The interfaces provide a set functionality that needs to be implemented in order to have a common method of access. This makes it unnecessary for the framework to know the details about a specific system as it can communicate to it through a known set of calls.
4.1. Subject and Observer Interfaces
The subject and observer interfaces are used for the registration of the observer with the subject and for passing of change notifications from the subject to the observer. A default subject implementation is also provided as the functionality to handle observer registration/de-registration is common to all subjects.
4.2. Manager Interfaces
The managers, even though they are singletons, are only directly available to the framework which means that the different systems do not have access to them. In order to provide access, each manager would have an interface that exposes a subset of its functionality. The interface would then be passed to the system when it gets initialized and the systems would then have access to a subset of the manager.
The interface defined is dependent upon the manager and therefore is not a common interface but specific to that manager.
4.3. System Interfaces
The systems need to implement interfaces in order for the framework to get access to its components. Without it the framework would have to implement a specific implementation of each new system that gets added to the engine.
There are four components to a system so there are four interfaces a system must implement.

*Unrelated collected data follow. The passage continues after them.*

DFT results

MACE-MPA-0 (machine-learned potential) predicts that orthorhombic intermetallic W$_{2}$IrNi [Pmm2] has a bulk elastic modulus of 309 GPa.

rigid-ion Morse (force field) predicts that orthorhombic Sr$_{2}$SnZrO$_{6}$ (strontium tin zirconium oxide) [Amm2] (2 GPa) has a volume per atom of 13.8 Å^3/atom.

DFT (LDA) predicts that orthorhombic ordered In$_{0.2}$Ga$_{0.8}$Sb [Imm2] has a volume per atom of 28.9 Å^3/atom.

DFT (LDA) gives tetragonal ordered Sc$_{0.5}$Al$_{0.5}$N [P$\bar{4}$m2] a theoretical band gap E$_{g}$ of 2.07 eV.

MACE-MPA-0 (machine-learned potential) predicts that tetragonal CaTiO$_{3}$ (calcium titanium oxide) [P4mm] has a volume per atom of 13.1 Å^3/atom. In experiments on CaTiO3 (Pnma), the volume is 11.18 Å³/atom (diffraction).

DFT (LDA) gives trigonal Zn$_{6}$S$_{4}$SeTe [P3m1] (remark: doubtful: the gap is so narrow that the bands may be crossed or inverted) a theoretical minimum direct energy gap of 0.120 eV.

DFT-HSE06 predicts that tetragonal Ba$_{2}$SrTi$_{3}$O$_{9}$ (barium strontium titanium oxide) [P4/mmm] (under uniaxial strain of -1% in the [001] direction) has a theoretical band gap E$_{g}$ of 3.14 eV.

r2SCAN+D3(BJ)-ATM predicts that NaSbSTe [Pmm2] (at 4 GPa) (remark: doubtful) has a mean density of states in a window of roughly ±0.4 eV centred on E$_{F}$ of 0.176 states/eV per atom.

GFN1-xTB (tight binding) gives trigonal ordered Si$_{0.125}$Ge$_{0.875}$ [P3m1] (remark: without LO-TO splitting) a highest Γ-point phonon frequency of 317 cm⁻¹.

DFT-PBE gives monoclinic TaNb$_{3}$As$_{2}$P$_{2}$ [Cm] (+1.6% [100] uniaxial strain, lateral dimensions fixed) (remark: doubtful) a mean density of states in a window of roughly ±0.2 eV centred on E$_{F}$ of 0.167 states/eV per atom.

PET-OMAD-S (machine-learned potential) predicts that trigonal Ga$_{2}$AlAs$_{3}$ (gallium aluminum arsenide) [P3m1] (-0.8% biaxial strain parallel to (10$\bar{1}$0)) has a volume per atom of 22.5 Å^3/atom.

RPBE predicts that trigonal Cu$_{2}$InGaO$_{4}$ (copper indium gallium oxide) [P$\bar{3}$m1] has a stiffness matrix element C33 of 311.5 GPa, a stiffness matrix element C44 of 13.84 GPa, a Poisson's ratio (Hill) of 0.368, a polycrystalline P-wave velocity of 5.153 km/s, a transverse acoustic velocity v$_{T}$ in polycrystalline form of 2.357 km/s and an elastic-constant Debye temperature T$_{D}$ of 332.9 K.

DFT-PBE gives rhombohedral ordered Ta$_{1.5}$Nb$_{1.5}$Pb [R32] a heat of formation of 0.20 eV per atom.

SevenNet-0+D3(BJ) (machine-learned potential) predicts that monoclinic Pb$_{2}$ZrSnO$_{6}$ (lead zirconium tin oxide) [Cm] (-1.2% biaxial strain parallel to (001)) has a volume per atom of 14.3 Å^3/atom.

DFT-r2SCAN predicts that AgPdVF6 [P31c] has a magnetic moment of 0.00 μB/atom.

DFT-PBEsol gives monoclinic Sc$_{4}$GaAl$_{3}$N$_{8}$ (scandium gallium aluminum nitride) [Pm] (under uniaxial strain of +2% in the [100] direction) a largest Al–ligand distance in the first coordination shell of 2.214 Å and an average transverse strain of -0.406 %.

MACE-MPA-0 (machine-learned potential) predicts that hexagonal Mg$_{3}$BiPAs$_{2}$ [P$\bar{6}$m2] (remark: without LO-TO splitting) has a highest Γ-point phonon frequency of 396 cm⁻¹.

MACE-MPA-0 (machine-learned potential) predicts that B4NPSb2 [R3m] (at 1 GPa) has a volume per atom of 13.7 Å^3/atom.

DFT-PBEsol predicts that cubic Cs$_{2}$AgYCl$_{6}$ (cesium silver yttrium chloride) [Fm$\bar{3}$m] (-1% biaxial strain parallel to (001)) has a low-frequency dielectric constant of 11.1.

revPBE gives NaMnP [P4/nmm] a magnetic moment of 0.44 μB/atom.

MACE-MPA-0 (machine-learned potential) gives tetragonal intermetallic CuIn$_{3}$ [P4/mmm] (constrained to the AgIn$_{3}$ lattice) (remark: without LO-TO splitting) a highest Γ-point phonon frequency of 105 cm⁻¹.

DFT-PBEsol predicts that monoclinic PtNi$_{3}$GeSi$_{3}$ [Pm] (+4.5% biaxial strain parallel to (010)) has a largest Ge–ligand distance in the first coordination shell of 2.531 Å and a strain perpendicular to the (010) plane of -6.907 %.

DFT-PBE gives cubic CsRbZrCl$_{6}$ (cesium rubidium zirconium chloride) [F$\bar{4}$3m] a heat of formation of -2.03 eV per atom.

PBE+U predicts that Ca3Fe2O6 [I4/mmm] has a magnetic moment of 0.00 μB/atom.

DFT-PBEsol predicts that monoclinic InCu$_{7}$O$_{4}$ (indium copper oxide) [C2/m] has a volume per atom of 13.9 Å^3/atom.

DFT-PBEsol predicts that ThY [Pm-3m] has a crystal density of 8.649 g/cm³, an average nearest-neighbour interatomic distance of 3.421 Å, a lattice constant a of 3.950 Å and an avg. NN distance at the Y site (8 neighbors) of 3.421 Å.

DFT-PBEsol predicts that monoclinic intermetallic Fe$_{3}$CoMn$_{3}$ [Cm] ((100) plane strained biaxially by +1%, remaining dimensions unchanged) (remark: doubtful) has a mean density of states in a window of roughly ±0.2 eV centred on E$_{F}$ of 1.590 states/eV per atom, a strain energy per atom of 4.421 meV per atom and a mean biaxial stress (tension positive) of 6.834 GPa.

DFT-PBEsol predicts that LuInGa2O6 [R3] (+0.8% biaxial strain in the (0001) plane) has an average electron effective mass of 0.25 mₑ.

DFT-r2SCAN predicts that tetragonal ordered In$_{0.75}$Ga$_{0.25}$Se [I$\bar{4}$2m] has a volume per atom of 27.2 Å^3/atom.

GFN1-xTB (tight binding) predicts that monoclinic Ga$_{2}$AlP$_{3}$ (gallium aluminum phosphide) [Cc] has a volume per atom of 22.1 Å^3/atom.

rSCAN predicts that rhombohedral K$_{4}$AlTaCl$_{12}$ (potassium aluminum tantalum chloride) [R$\bar{3}$m] (remark: doubtful: it includes the strain energy of another functional's geometry) has a heat of formation of -1.93 eV per atom.

rigid-ion Morse (force field) gives tetragonal SrTiO$_{3}$ [I4/mcm] ((001) plane strained biaxially by -3%, remaining dimensions unchanged) (remark: doubtful) a strain energy per atom of 28.79 meV per atom and a mean biaxial stress (tension positive) of -13.86 GPa.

They are: System, Scene, Object, and Task. These different components are covered in section 5, "Systems". The interfaces are the means of getting these components. The System interface provides methods for creating and destroying scenes. Scene interfaces provide methods for creating and destroying objects and a method for retrieving the primary task. The Task interface is used by the task manager when issuing tasks within its thread pool.

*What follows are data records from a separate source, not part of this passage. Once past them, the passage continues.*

First-principles data

DFT-r2SCAN predicts that Cu2Ag (I4/mmm) has a modulus of elasticity in shear of 28 GPa and a Young's modulus (Y) of 79 GPa.
DFT-HSE06 predicts that Zn2GeS4 (I-42m, No. 121) has a calculated minimum vertical gap between the valence and conduction bands of 3.62 eV and a calculated band gap in the presence of spin-orbit coupling of 3.60 eV.
DFT-r2SCAN gives the (111) L12 Ni3Fe surface a surface energy of 2.26 J/m^2.
DFT-r2SCAN predicts that the (10-13) GaTi4N2 surface (P63/mmc, No. 194) has a surface energy of 1.99 J/m^2.
RPBE predicts that the (110) surface of SrAu2Zn9 (I41/amd) (slab: large) (remark: relaxed again to a volume 8% larger than its try's) has a RPBE adsorption energy of Cl of -1.72 eV, a ΔE_ads(OH) at the RPBE level of -0.91 eV and a relative adsorption energy Ead(Cl) − Ead(OH) at the RPBE level of -0.81 eV.
DFT-r2SCAN predicts that the (111) TaThN3 surface (Pnma, No. 62) has an ionisation energy of 4.37 eV.
optB86b-vdW predicts that cesium silver bismuth bromide double perovskite has a formation enthalpy of -1.16 eV/atom.
r²SCANh predicts that V7RhAg8F48 (R-3, No. 148) has a calculated band gap of 0.79 eV.
r²SCAN, against HSE06's band edges predicts that a S vacancy in ordered Mg0.4Cd0.2Zn0.4S (I-4m2, No. 119) has a min(ET − EV, EC − ET) for the deepest defect level of 1.23 eV.
RPBE predicts that the (11-20) Ga2Co3Mn3 surface (R3m, No. 160) (slab: large) has a RPBE adsorption energy of O of -0.885 eV.
DFT-r2SCAN predicts that AuBi15Lu16O48 (P1, No. 1) has a calculated density of 9.41 g/cm^3 and a cohesive energy of the solid of 5.51 eV/atom.
DFT-r2SCAN predicts that magnesium arsenate (R-3m, No. 166) has a calculated band gap of 3.66 eV.
r²SCAN+rVV10 predicts that RhBaAs (P213, No. 198) has a surface energy of the most stable facet and termination of 0.85 J/m^2.
r²SCAN with spin-orbit coupling predicts that chalcopyrite SnBeAs2 (I-42d, No. 122) (temperature: 300, doping: 20) has a transport effective mass of electrons for n = 10²⁰ cm⁻³ at room temperature of 0.38 m₀, a doping-optimized n-type power factor at room temperature for a 10 fs scattering time of 6.7 μW/(cm K²), a best-axis power factor S²σ at optimal electron doping at room temperature for a relaxation time of 10 fs of 9.5 μW/(cm K²), a p-type conductivity mass at room temperature and a doping level of 10²⁰ cm⁻³ of 0.41 m₀, a maximum p-type power factor at room temperature (τ = 10 fs) of 6.3 μW/(cm K²) and a p-type PF_max (best axis, 300 K, τ = 10 fs) of 6.6 μW/(cm K²).
DFT-r2SCAN predicts that AlMn5 (Cmmm, No. 65) has an atomic volume of 13.8 Å3/atom.
DFT-r2SCAN gives Zr2PtSi2 (Immm) a formation enthalpy of -1.10 eV/atom.
r²SCAN+DMFT at 600 K with a fixed double counting predicts that Ni5Ca (P6/mmm, No. 191) (double counting: fixed, kelvin: 600) has a magnetic-ion character at the poorer band edge in DMFT, set to 0 if gapless or if a wide band determines the gap of 0.00 %.
DFT-r2SCAN predicts that a H interstitial defect in Ni7B3 (P63mc, No. 186) has an E_bind (single H interstitial) of -0.15 eV, a change in cell volume induced by one extra hydrogen atom of 3.1 Å³ and a H-induced change in net cell magnetic moment (one atom added) of 0.00 μB.
When HgSe (F-43m) is measured, the band gap is 0.0 eV (zero-gap material). evGW0 predicts that cinnabar-type mercury selenide has a calculated band gap of 1.57 eV.
r²SCAN+rVV10 predicts that CsSmCdTe3 (Cmcm) has a compression modulus of 21 GPa.
As measured, MgTa2O6 (P42/mnm) has a band gap of 4.28 eV (absorption edge in optical transmission). DFT-HSE06 predicts that MgTa2O6 (P42/mnm) has a calculated band gap of 4.46 eV.
DFT-r2SCAN gives Hf15HgC8N8 (P1) a compression modulus of 250 GPa.
DD-r²SCANH with spin-orbit coupling predicts that Cu2MgSiTe3S (Cm) has a minimum direct energy gap less the fundamental gap with the dielectric-dependent hybrid DD-r²SCANH of 0.05 eV.
DFT-HSE06 predicts that HfRa4O6 (R-3c, No. 167) has a calculated minimum vertical gap between the valence and conduction bands of 3.72 eV.
DFT-r2SCAN gives MgAlO5P (P21/c, No. 14) a net magnetic moment μ of 0.00 Bohr magnetons per atom.
r²SCAN+rVV10 gives LiNaTe (Pnma, No. 62) a formation enthalpy of -1.17 eV/atom.
DFT-HSE06 predicts that CaHfB2O6 (R-3, No. 148) has a calculated minimum vertical gap between the valence and conduction bands of 7.00 eV.
DFT-r2SCAN predicts that PaCa2P3 (C2/m, No. 12) has a crystal elongation from the Wulff construction of 1, an equilibrium crystal shape (ECS) flatness of 1.007, a percentage of total facet area from the dominant form in the equilibrium morphology of 67 %, an area-weighted mean surface energy from the Wulff construction of 0.72 J/m^2, a formation energy of a 5-nanometer particle of -1.322 eV/atom and a sphericity Ψ of the equilibrium particle shape of 0.81.
DFT-HSE06 gives AuSCN (R3m, No. 160) a calculated minimum vertical gap between the valence and conduction bands of 2.73 eV and a calculated band gap in the presence of spin-orbit coupling of 2.06 eV.
DFT-r2SCAN gives interstitial Cl in ZrAl4C4 (P-3m1) an E_bind (single Cl interstitial) of -3.76 eV, a change in cell volume induced by one extra chlorine atom of 22.3 Å³ and a Cl-induced change in net cell magnetic moment (one atom added) of 0.00 μB.
DFT-r2SCAN predicts that the (0001) GaHf4C2 surface (R-3m, No. 166) has a r2SCAN molecular adsorption energy of H2O of -0.82 eV.
DFT-r2SCAN predicts that the (100) Al24Ga7CoN32 surface (Cm, No. 8) has a surface energy of 2.27 J/m^2.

The scene and object interfaces also derive from the subject and observer interfaces as these are the pieces of the system that need to communicate with one another, and with the universal scene and object they are attached to.
4.4. Change Interfaces
There are also some special interfaces that are used for passing data between the systems. Any systems that make these specific modifications must also implement the interface. An example of this kind of interface is geometry. The geometry interface would have methods for retrieving the position, orientation, and scale for a certain item. Any systems that make modifications to geometry would need to implement this interface so that a different system would be able to access the geometry changes without needing to know about the other system.